The courts and tribunals system must undergo ‘root-and-branch’ change or it risks ‘sliding into a state of rapid, managed decline’, the senior presiding judge Lord Justice Fulford has warned.
‘Put starkly, the imperative for reform increases by the day,’ he writes in his July reform update to the judiciary. ‘Our system is crumbling under the weight of outdated and inefficient paper-based processes, along with many years of significant underinvestment in IT and our estate.
‘Without root-and-branch change, we risk sliding into a state of rapid, managed decline. There is, I believe, a strong consensus for change and we have the means to fund it. We must grasp the opportunity to make the changes necessary to bring the system into the 21st century.’
Much of the four-year reform programme is dependent on the sale of court buildings following the latest round of closures. Fulford (pictured) added in an interview with The Times that contingency plans are in place in the event of a property slump, which could mean parts of the programme taking an extra two years or talking to the Treasury about a short-term alternative source of funding.
His comments come as practitioners around the country warn that the latest round of court closures, coupled with poor facilities and limited internet and IT, risk damaging access to justice.

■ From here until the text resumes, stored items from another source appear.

Simulation summary

formula & space group & case & functional & remark & result \\
\hline
Co6Nb2Ta5 & R-3m & (10-11) surface, 12.6 Å film & r2SCAN & - & D(E) averaged from about 0.2 eV below to about 0.2 eV above E_F 1.141 states/eV per atom \\
CuZn2GaTe4 & I-42m & Br substituting for Te, 1 in 16 & r2SCAN & - & unit cell dimension a 6.082 Å; lattice constant c 12.17 Å; average of the 4 shortest interatomic distances from the doping site 2.743 Å; atomic volume change ΔΩ/Ω_0 0.716 % \\
CaMg3Zn8 & Cm & Al_Mg (next to 3 Ca, 1 Mg and 12 Zn), 1 in 9 & HSE06 & - & D(E) averaged from about 0.4 eV below to about 0.4 eV above E_F 0.268 states/eV per atom \\
Ba2TiNbO6 & Fm-3m & neutral Nb vacancy, 40-atom cell & r²SCAN+SOC & - & D(E) averaged from about 0.4 eV below to about 0.4 eV above E_F 0.214 states/eV per atom \\
Li5CuSb2S8 & P1 & - & PBEsol & - & directionally averaged hole effective mass (harmonic mean) 1.241 mₑ; ΔE_mix vs. Pmn21 Cu3SbS4 and Pmn21 Li3SbS4 1.266 meV/atom \\
Pb6SSe2Te3 & P1 & F_i[0], 24-atom cell & TASK & - & theoretical largest spacing between adjacent energy levels near the Fermi level 1.402 eV; theoretical ε(lowest unoccupied) − ε(highest occupied) 0.000 eV \\
BiInO3 & Pnma & Cd_Bi, 1 in 8 & LDA & doubtful & total magnetic moment per cell 0.000 μB; largest single-site spin moment (m_max) 0.000 μB \\
CrNi2Rh & P4/mmm & - & OFR2 & - & total magnetic moment per atom 0.37 μB/atom \\
S4Sc6Te & C2/m & - & r2SCAN & doubtful: the cell and its end members may not have kept one structure & ΔE_mix vs. C2/m Sc6S5 and C2/m Sc6Te5 24.14 meV/atom \\
HfNi4Si4Ti3 & P-43m & - & rSCAN & doubtful: it includes the strain energy of another functional's geometry & heat of formation -0.81 eV atom⁻¹ \\
Cu3Ga9In2La6Zn10 & P2 & far pair & HSE06 & doubtful: it includes the strain energy of another functional's geometry & pair binding energy (negative = bound) 0.219 eV \\
La4Pt & I4/m & H_i[0], 25-atom cell & r²SCAN+D3(BJ)-ATM & - & D(E) averaged from about 0.4 eV below to about 0.4 eV above E_F 1.142 states/eV per atom \\
Al3InP3Sb & R3m & V_Al[0] (next to 1 P and 3 Sb), 32-atom cell & vdW-DF2 & doubtful & total magnetic moment per cell 1.021 μB \\
AuPt2Ru & R-3m & (11-20) surface, 5.5 Å film & r2SCAN & - & specific surface energy 1.96 J/m^2 \\
Mg3Cd4S6Se & Cm & In substituting for Cd (site 1 of 4), 1 in 8 & r2SCAN & - & ΔE_sub 1.20 eV \\
CdMg2Se4Zn & I-42m & (100) surface, 8.9 Å film & r2SCAN & - & electron affinity (EA) 5.51 eV \\
O3SnSr & Imma & Ti_Sr, 1 in 8 & r2SCAN & - & unit cell dimension a 5.753 Å; lattice parameter b 7.906 Å; lattice constant c 5.849 Å; average of the 5 shortest interatomic distances from the doping site 1.977 Å; atomic volume change ΔΩ/Ω_0 0.285 % \\
Pt2Ni12Si7 & P-6 & neutral Pt vacancy (site 2 of 2), 42-atom cell & r2SCAN & - & D(E) averaged from about 0.4 eV below to about 0.4 eV above E_F 0.423 states/eV per atom \\
Al5Ni2Ti & P2/m & In_Al (site 3 of 4), 1 in 20 & HSE06 & - & ΔE_sub 0.94 eV \\
AsLa8P3Te4 & R-3m & As_Te[0] (site 2 of 2), 32-atom cell, from the pure elements & PBEsol & - & formation energy 0.52 eV \\
MnN3Sr3 & Cmcm & - & r2SCAN & - & theoretical largest spacing between adjacent energy levels near the Fermi level 0.354 eV; theoretical ε(lowest unoccupied) − ε(highest occupied) 0.354 eV \\
MgCdSTe & R3m & (11-20) surface, 8.6 Å film & r2SCAN & - & ionization energy 5.77 eV \\
AlCoIrMg & F-43m & Zn_Co, 1 in 8 & r²SCAN+rVV10 & - & D(E) averaged from about 0.4 eV below to about 0.4 eV above E_F 0.299 states/eV per atom; spin polarization P close to the Fermi level -10.38 %; total magnetic moment per cell 1.456 μB; largest single-site spin moment (m_max) 1.439 μB \\
Ca2Ge2NiRh & P-4m2 & Pt_Rh, 1 in 4 & HSE06 & - & D(E) averaged from about 0.4 eV below to about 0.4 eV above E_F 0.605 states/eV per atom \\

Within GGA-PBE, PtPdGeSi [No. 31] (uniaxially strained by +1% along [001]) is found to have an electronic density of states near the Fermi level (within about 0.2 eV) of 0.251 states/eV per atom, an energy relative to the unstrained structure of 0.658 meV per atom and a uniaxial stress (tension positive) of 1.310 GPa.
Within GGA-PBE, Pt2Ni2SiGe3 [No. 6] (under uniaxial strain of +1% in the [001] direction, other dimensions fixed) is found to have an electronic density of states near the Fermi level (within about 0.2 eV) of 0.403 states/eV per atom, an energy relative to the unstrained structure of 0.968 meV per atom and a uniaxial stress (tension positive) of 1.828 GPa.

DFT results

| compound | symmetry | system | theory | remark | result | experiment |
|---|---|---|---|---|---|---|
| ordered W$_{0.75}$Mo$_{0.25}$Si$_{2}$ | P2/m | biaxial ε$_{∥}$ = +1.5%, (010) plane | r²SCAN | - | first-shell Mo bond distance (max.) 2.659 angstrom; lattice strain Δd/d$_{0}$ of the (010) planes -0.501 % | - |
| Hf$_{5}$CN$_{4}$ | R$\bar{3}$m | biaxial ε$_{∥}$ = -1.5%, (0001) plane | DFT-LDA | - | DOS near E$_{F}$ (about ±0.2 eV) 0.271 states/eV per atom; E(ε) − E(0) 9.052 meV per atom; average in-plane normal stress (+ tensile, − compressive) -8.223 GPa | - |
| La$_{2}$BiAlO$_{6}$ | P$\bar{6}$m2 | - | RPBE | - | average volume per atom 16.7 A^3/atom | - |
| Sc$_{2}$YGaSiO$_{8}$ | Cm | - | MACE-MPA-0 (machine-learned potential) | without LO-TO splitting | top zone-centre optical mode 794 cm-1 | - |
| Cu$_{2}$InAlO$_{4}$ | C2/m | - | GGA-PBEsol | doubtful | hole conductivity effective mass (directional harmonic mean) 3.041 m_e | - |
| HfNb3S8 | I-42m | on the lattice of HfZr3S8 | r²SCAN | doubtful | DOS near E$_{F}$ (about ±0.4 eV) 0.782 states/eV per atom | - |
| Hf$_{2}$CN | P4/mmm | - | GGA-PBEsol | - | average volume per atom 11.8 A^3/atom | - |
| SnGe$_{2}$O$_{6}$ | C222 | - | rigid-ion Morse (force field) | without LO-TO splitting | top zone-centre optical mode 1037 cm-1 | - |
| ordered Mg$_{0.5}$Cd$_{0.5}$Br$_{2}$ | - | two-dimensional structure | PBE+D3 | without LO-TO splitting | top zone-centre optical mode 295 cm-1 | - |
| wurtzite-derived magnesium germanium nitride | - | biaxial ε$_{∥}$ = +1.5%, (001) plane | PET-OMat-S (machine-learned potential) | - | average volume per atom 12.3 A^3/atom | - |
| LaCrO3 | Pm-3m | - | LAK | not the ground state | highest spin magnetic moment among all atomic sites 2.742 μB | LaCrO3 (Pnma): ordered moment 2.45 μB (for Cr, 4.2 K) |
| barium metatitanate | Pm | biaxial ε$_{∥}$ = +0.5%, (001) plane | GGA-PBEsol | - | average volume per atom 12.9 A^3/atom | unstrained BaTiO3 (R3m): volume 12.83 Å³/atom (diffraction) |
| SnZnSeTe | P4/mmm | - | DFT-LDA | - | elastic stiffness constant C$_{13}$ 27.74 GPa; elastic stiffness constant C$_{33}$ 110.5 GPa; elastic stiffness constant C$_{44}$ 17.76 GPa; polycrystalline Poisson's ratio ν (Hill average) 0.301; longitudinal sound speed in the polycrystalline material 3.849 km/s; polycrystalline transverse sound velocity 2.054 km/s | - |
| B2 TaRu | - | - | GGA-PBEsol | - | DOS near E$_{F}$ (about ±0.2 eV) 1.488 states/eV per atom | - |
| Sr$_{2}$MgReS$_{6}$ | Fm$\bar{3}$m | - | MACE-MPA-0 (machine-learned potential) | - | minimum optical phonon frequency ω$_{min}$ at the Γ point (imaginary modes negative) -99.87 cm-1 | - |
| Sr$_{2}$HfSnO$_{6}$ | C2/m | - | r²SCAN | - | formation energy from the elements -3.08 eV atom⁻¹ | - |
DFT results

We ran an independent-particle absorption spectrum (r2SCAN+rVV10, shifted to HSE06's gap) on orthorhombic Mg₂HfSe₄ (Cmmm) (gap: HSE06, wavelength: 589, thickness: 500) and found that its calculated absorption onset relative to the band gap is 0.04 eV, its refractive index at a wavelength of 589 nm is 3.08 and its birefringence Δn at 589 nm is 0.726.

Computed values

[r2SCAN meta-GGA] Nb3Rh7 (space group Cmmm): formation energy from the elements = -0.57 eV per atom
[r²SCAN+rVV10] La3GaTe6 (space group Cmc21): formation energy from the elements = -1.47 eV per atom
[HSE06 hybrid DFT] BaTe4Y2 (space group Pnma): formation energy from the elements = -1.82 eV per atom
[r2SCAN meta-GGA] GaInO6Zn3 (space group R3m): formation energy from the elements = -1.78 eV per atom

Calculated properties

1. thermal ALD of Ru on Ru(10-15) from Ru(dmbd)(CO)3, then N2H4, doses: 10 Pa for 2 s then 100 Pa for 10 s, with 5 s purges, dmbd: 2,3-dimethylbutadiene: a mean-field microkinetic model on rev-vdW-DF2 (worse than guessing on published processes) (remark: this model missed its lab check; every site acts as a step edge in the model; the model has no sink for the precursor's carbon, so any that stays limits growth; no growth of Ru, with solid C favoured; that may be false, as this functional puts deposition too far uphill) net Ru deposition per ALD cycle at 100 °C 0.00 atoms/nm², net Ru deposition per ALD cycle at 200 °C 0.00 atoms/nm², net Ru deposition per ALD cycle at 300 °C 0.022 atoms/nm²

Calculated properties

N2 on NaF(001) at −3% strain / PBE-D3 / distance d to the binding site: 2.79 Å / vacuum level shift: -0.019 eV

DFT results

r2SCAN meta-GGA predicts that AsS4Sc5 (space group C2/m) has a volume of 18.2 Å³ per atom.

First-principles data

Compound	Symmetry	Case	Functional	Result
RaSrCdSb2	Cmc21	Bi substituting for Sb (8-fold site), 1 in 12	DFT-r2SCAN	a 4.900 Å; unit-cell edge length b 19.16 Å; c-axis lattice parameter 7.893 Å; avg. dopant–NN distance (8 neighbors) 3.394 Å; relative change in volume per atom 0.426 %
monoclinic Co₂Ir	C2/m, monoclinic	-	DFT-r2SCAN	a 9.330 Å; unit-cell edge length b 2.661 Å; c-axis lattice parameter 6.132 Å; calculated density 14.09 g/cm^3; mean NN distance 2.491 Å; ∠(a, c) of the conventional cell 106.3 degrees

DFT results

hexagonal Ti5CuSn3 intermetallic [P63/mcm] by PBEsol -> bulk modulus B0 126 GPa
orthorhombic yttrium aluminum carbide (Y3AlC3) [Pmma] by r2SCAN+rVV10 -> shear modulus 55 GPa, Young's modulus (Y) 138 GPa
Computed values

Crystal; Space group; System; Theory; Remark; Result; experiment
Ni2Pd3PtSi3; Amm2; (010) face, film 5.3 angstroms in thickness; PBEsol; -; γ_surf 2.1 J/m^2; -
Ti3NbC2; Imm2; Ta substituting for Ti (site 2 of 3), 8.33% Ta; WC; -; DOS within ~0.4 eV of EF 0.648 states/eV per atom; -
SiHfO4; P4/nbm; (100) face, film 10.1 angstroms in thickness; HSE06@PBE; -; theoretical bandgap 6.0 eV; bulk SiHfO4 (amorphous): band gap 6.0 eV
PtCs2C2; P-3m1; (11-20) face, film 5.8 angstroms in thickness; r²SCAN; -; VBM depth below vacuum 1.0 eV; -
AuIn2Sn2; C2/m; (001) surface, 19.1 Å film; PBEsol; -; DOS within ~0.2 eV of EF 0.497 states/eV per atom; -
ZnCu7; P2/m; Fe substituting for Cu (site 1 of 5), 1-in-28 replacement; r²SCAN; doubtful: it includes the strain energy of another functional's geometry; energy of substitution 0.7 eV; -
CdHgSTe; P3m1; (11-20) face, film 8.7 angstroms in thickness; WC; -; VBM depth below vacuum 5.3 eV; -
SnGeSe4; -; ultrathin sheet; PBEsol; -; VBM depth below vacuum 5.7 eV; -
K8Se3S; Pm-3m; -; PBE; -; "orientationally averaged electronic relative permittivity εr,∞ 3.255; long-wavelength index of refraction (isotropic average) 1.804; Δn (ne − no) 0.000"; -
TiGeSi; C2/c; (001) surface, 10.8 Å film; r²SCAN+rVV10; -; DOS within ~0.2 eV of EF 0.602 states/eV per atom; -
AlGaSc3N5; I4mm; -; PBEsol; -; average volume per atom 10 Å³/atom; -
Si2CO2; I-4m2; ultrathin sheet, 3L; HSE06@PBE; -; theoretical bandgap 4.0 eV; -
zinc-blende CdO; -; Ag substituting for Cd, 1-in-16 replacement; PBE; -; "a 5.152 Å; average distance from the dopant site to its 4 nearest neighbors 2.258 Å; relative change in mean atomic volume -0.114 %"; -
Ti4ZrN5; I4/m; (001) face, film 8.7 angstroms in thickness; LDA (VWN); doubtful: it includes the strain energy of another functional's geometry; γ_surf 1.7 J/m^2; -
CoLi6Cl8; I4/mmm; Mg substituting for Li, 1-in-12 replacement; PBE; -; energy of substitution 0.1 eV; -
Mg4Cs8SbAs3I4; P1; -; AM05; -; electron effective mass 0.23 m0; -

While acknowledging much has still to be done, HMCTS interim CEO Kevin Sadler told the Gazette the focus must be on using digital options to make access to justice easier and reduce ‘dependence’ on physical courts.
HMCTS is convening a ‘Court of the Future’ working group. Fulford says in his update that a number of judges will contribute either on the working group or separately to probe proposals for the minimum standards for hearing rooms, the necessary facilities, including technology and security, and shared buildings in a reformed court estate.